▶ **DIRECTIONS**:
Could you print exactly the lines of the listing below, starting at the line that has "Ru2BaP2 (No. 139)" and ending at the line that has "In2Al3P5 (Imm2), +2%", and only those lines?

▶ **RECORDS TO USE**:
Calculated properties

compound, space group, system, theory, result
ordered Sn0.5Si0.5O2, Cmmm, -, r²SCAN, longest O–neighbour distance in the first coordination sphere 2.281 Å
WAlO4, Cmmm, -3% uniaxial strain along [001], r²SCAN, longest O–neighbour distance in the first coordination sphere 1.994 Å; mean strain normal to the load axis 0.794 %
Cs3TaO2S2, Imm2, at 1 GPa, r²SCAN, longest O–neighbour distance in the first coordination sphere 1.804 Å; relative volume change -9.455 %
Ba2CuO3, Immm, +0.75% biaxial strain in the (001) plane, r²SCAN, longest O–neighbour distance in the first coordination sphere 2.074 Å; lattice strain Δd/d_0 of the (001) planes -0.551 %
Calculated properties

[DFT (LDA)] Zn4STe3 in Pmm2, #25 (remark: doubtful: it includes the strain energy of another functional's geometry): enthalpy of formation = -0.5 eV/atom
[DFT-PBEsol] Bi2S3, sheet, -1% biaxial strain in its plane: strain energy = 1.064 meV/atom, average in-plane stress (tensile positive) = -0.493 N/m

Calculated properties

HSE06 gives MoBiAs (C2/m) a theoretical band gap Eg of 0.0 eV.
r²SCAN gives NiAgCu3 (Imm2) (-3% (001) biaxial strain) an a of 2.623 Å, a cell parameter along the b axis of 3.201 Å, a cell length c of 14.65 Å, a mass per unit volume of 9.647 g/cm^3, a mean nearest-neighbour distance of 2.479 Å and a smallest first-neighbour distance of silver of 2.623 Å.
LDA predicts that CdAu2Ag6Zn3 (C2/m) has a formation energy of -0.1 eV atom⁻¹.
r²SCAN predicts that SrPdPt2O6 (Cmmm) (+1.5% biaxial strain in the (100) plane) has a longest Pd–X distance (X = first-shell neighbor) of 2.037 Å and an out-of-plane strain ε⊥ for the (100) orientation of -1.128 %.
r²SCAN predicts that PbSi4C5 (Imm2) has a lowest optical phonon frequency at Γ (imaginary shown as negative) of 124.1 cm⁻¹, a κl,avg (300 K) of 112.8 W/m·K and an orientation-averaged phonon thermal conductivity at 300 K for isotopically pure material of 121.0 W/m·K.
GFN1-xTB (tight binding) gives SnGeSi6 (P-42m) (-2.4% biaxial strain in the (001) plane) (remark: without LO-TO splitting) a highest-frequency Γ mode without LO–TO splitting of 462 cm⁻¹.
N12 gives Hf3Zr3AuSn (R3) an average volume per atom of 21 A^3/atom.
LDA gives InAl3P3Sb (P3m1) a Debye temperature derived from elastic moduli of 375.3 K.
HSE06 gives Rb2PdF5 (P4/mmm) a formation energy of -2.2 eV atom⁻¹.
PBEsol gives TiPtCu2 (Cmcm) a lowest optical phonon frequency at Γ (imaginary shown as negative) of 71.59 cm⁻¹, an electron-phonon coupling parameter of 0.473 and an electronic mean free path ℓ at 300 K of 3.001 nm.
LDA predicts that BaAuCu (P-6m2) has a formation energy of -0.4 eV atom⁻¹.
PET-OMAD-S (machine-learned potential) predicts that AlN (P4_2/mnm) has a VRH shear modulus G of 92.02 GPa, a Young's modulus (Voigt–Reuss–Hill average) of 236.4 GPa, an elastic constant C11 of 244.8 GPa, an elastic constant C12 of 141.5 GPa, an elastic constant C13 of 129.0 GPa and an elastic constant C33 of 382.9 GPa. Measurements on AlN (P63mc) find a shear modulus of 126 GPa (ceramic, hot-pressed) and a Young's modulus of 330 GPa (commercial ceramic).
PBEsol predicts that BaHOCl (P6_3mc) has an average volume per atom of 21 A^3/atom.
r²SCAN gives V2Mn (I4/mmm) (remark: without LO-TO splitting) a highest-frequency Γ mode without LO–TO splitting of 370 cm⁻¹.
HSE06 predicts that Ag3VTe4 (P-43m) (+2% (110) biaxial strain) has a theoretical band gap Eg of 1.3 eV.
PET-MAD-S 1.6 (machine-learned potential) gives BaBiBS4 (C2/m) an average volume per atom of 26 A^3/atom. In experiments on it, the volume is 24.76 Å³/atom (293 K, diffraction).
HSE06 gives Y2SnMoO8 (I-4) (remark: without LO-TO splitting) a highest-frequency Γ mode without LO–TO splitting of 899 cm⁻¹.
MS1 gives MgCdSTe (R3m) an average volume per atom of 29 A^3/atom.
PBEsol gives Pb5Si2C (P3m1) (remark: doubtful) a N(E) within ~0.2 eV of EF of 0.404 states/eV per atom.
r2SCAN+rVV10 gives BiNbO4 (I4_1/a) a directional harmonic mean hole mass ⟨1/mh*⟩⁻¹ of 1.234 m0.
r2SCAN+D3(BJ) gives 3R-MoSe2 (uniaxially strained by -1% along [11-20]) a lowest optical phonon frequency at Γ (imaginary shown as negative) of 171.2 cm⁻¹.
r2SCAN+SOC predicts that HfZr2 (P6/mmm) (-1.5% (0001) biaxial strain) has an average volume per atom of 22 A^3/atom.
PBEsol predicts that AlGaAsSb (R3m) has a lowest optical phonon frequency at Γ (imaginary shown as negative) of 49.46 cm⁻¹, a κl,avg (300 K) of 22.70 W/m·K, a κL perpendicular to c at 300 K of 22.67 W/m·K, a lattice thermal conductivity in the c direction at 300 K of 22.78 W/m·K and an orientation-averaged phonon thermal conductivity at 300 K for isotopically pure material of 23.08 W/m·K.
HSE06 predicts that TaTiMo2Si4 (Pm) (remark: doubtful: it includes the strain energy of another functional's geometry) has a formation energy of -0.5 eV atom⁻¹.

First-principles data

VBiSe4 (No. 187), (0001) in-plane biaxial strain of +0.5%
functional: PBE+D3(BJ)
strain perpendicular to the (0001) plane: -0.373 %

HfGeSi2O8 (No. 44)
functional: GGA-PBEsol
cell volume per atom: 9.5 Å^3/atom

cubic perovskite caesium lead fluoride
functional: PET-OMAD-S+D3(BJ) (machine-learned potential)
compression modulus: 46 GPa

ZnAgMn6N2 (No. 123)
functional: GGA-PBEsol
unit-cell parameter a: 3.765 Å
c-axis lattice parameter: 7.701 Å
calculated density: 8.076 g/cm^3
average nearest-neighbor distance ⟨d_NN⟩: 2.042 Å
shortest Mn–neighbor distance in the first coordination shell: 1.888 Å
maximum distance from Mn to its first-shell neighbors: 1.948 Å

Ru2BaP2 (No. 139)
functional: PET-OMAD-S (machine-learned potential)
cell volume per atom: 19.3 Å^3/atom

ordered SnS0.5Se0.5, ultrathin sheet, +3.2% in-plane uniaxial strain perpendicular to the shortest lattice vector, other dimensions fixed
functional: GGA-PBE
total energy per atom referenced to zero strain: 1.528 meV per atom
uniaxial membrane stress (negative in compression): 0.821 N/m

CrTiSr2Te6 (No. 164)
functional: GGA-PBEsol
cell volume per atom: 28.9 Å^3/atom

In2Al3P5 (Imm2), +2% biaxial strain in the (100) plane, other dimensions held
functional: GGA-PBEsol
remark: without LO-TO splitting
highest-frequency Γ mode without LO–TO splitting: 415 cm-1

Ruddlesden-Popper Ba2SnO4 (I4/mmm), -3% biaxial strain in the (110) plane
functional: rigid-ion Morse (force field)
cell volume per atom: 15.7 Å^3/atom
experimental value: unstrained Ba2SnO4 (I4/mmm): volume = 16.17 Å³/atom (diffraction)

BiRbCs2F6 (No. 225)
functional: GGA-PBE
cell volume per atom: 24.8 Å^3/atom
experimental value: volume = 22.96 Å³/atom (diffraction)

BaMoP2O8 (C2/m), -0.8% biaxial strain in the (001) plane
functional: GGA-PBEsol
unit-cell parameter a: 8.303 Å
b-axis length: 5.226 Å
c-axis lattice parameter: 7.782 Å
calculated density: 4.175 g/cm^3
average nearest-neighbor distance ⟨d_NN⟩: 1.677 Å
shortest O–neighbor distance in the first coordination shell: 1.519 Å
experimental value: BaMoP2O8 (C2/m): a = 8.211, b = 5.276, c = 7.816 Å (diffraction structure refinement, on the paper's own axes)

Ag3SbO3 (R3c)
functional: MACE-MPA-0 (machine-learned potential)
stiffness matrix element C44: 16.72 GPa
polycrystalline Poisson's ratio ν (Hill average): 0.385
longitudinal sound velocity v_l (polycrystalline): 3.113 km s⁻¹
shear sound speed (polycrystalline): 1.347 km s⁻¹
elastic-constant Debye temperature T_D: 182.0 K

▶ **WRITTEN ANSWER**:
Ru2BaP2 (No. 139)
functional: PET-OMAD-S (machine-learned potential)
cell volume per atom: 19.3 Å^3/atom

ordered SnS0.5Se0.5, ultrathin sheet, +3.2% in-plane uniaxial strain perpendicular to the shortest lattice vector, other dimensions fixed
functional: GGA-PBE
total energy per atom referenced to zero strain: 1.528 meV per atom
uniaxial membrane stress (negative in compression): 0.821 N/m

CrTiSr2Te6 (No. 164)
functional: GGA-PBEsol
cell volume per atom: 28.9 Å^3/atom

In2Al3P5 (Imm2), +2% biaxial strain in the (100) plane, other dimensions held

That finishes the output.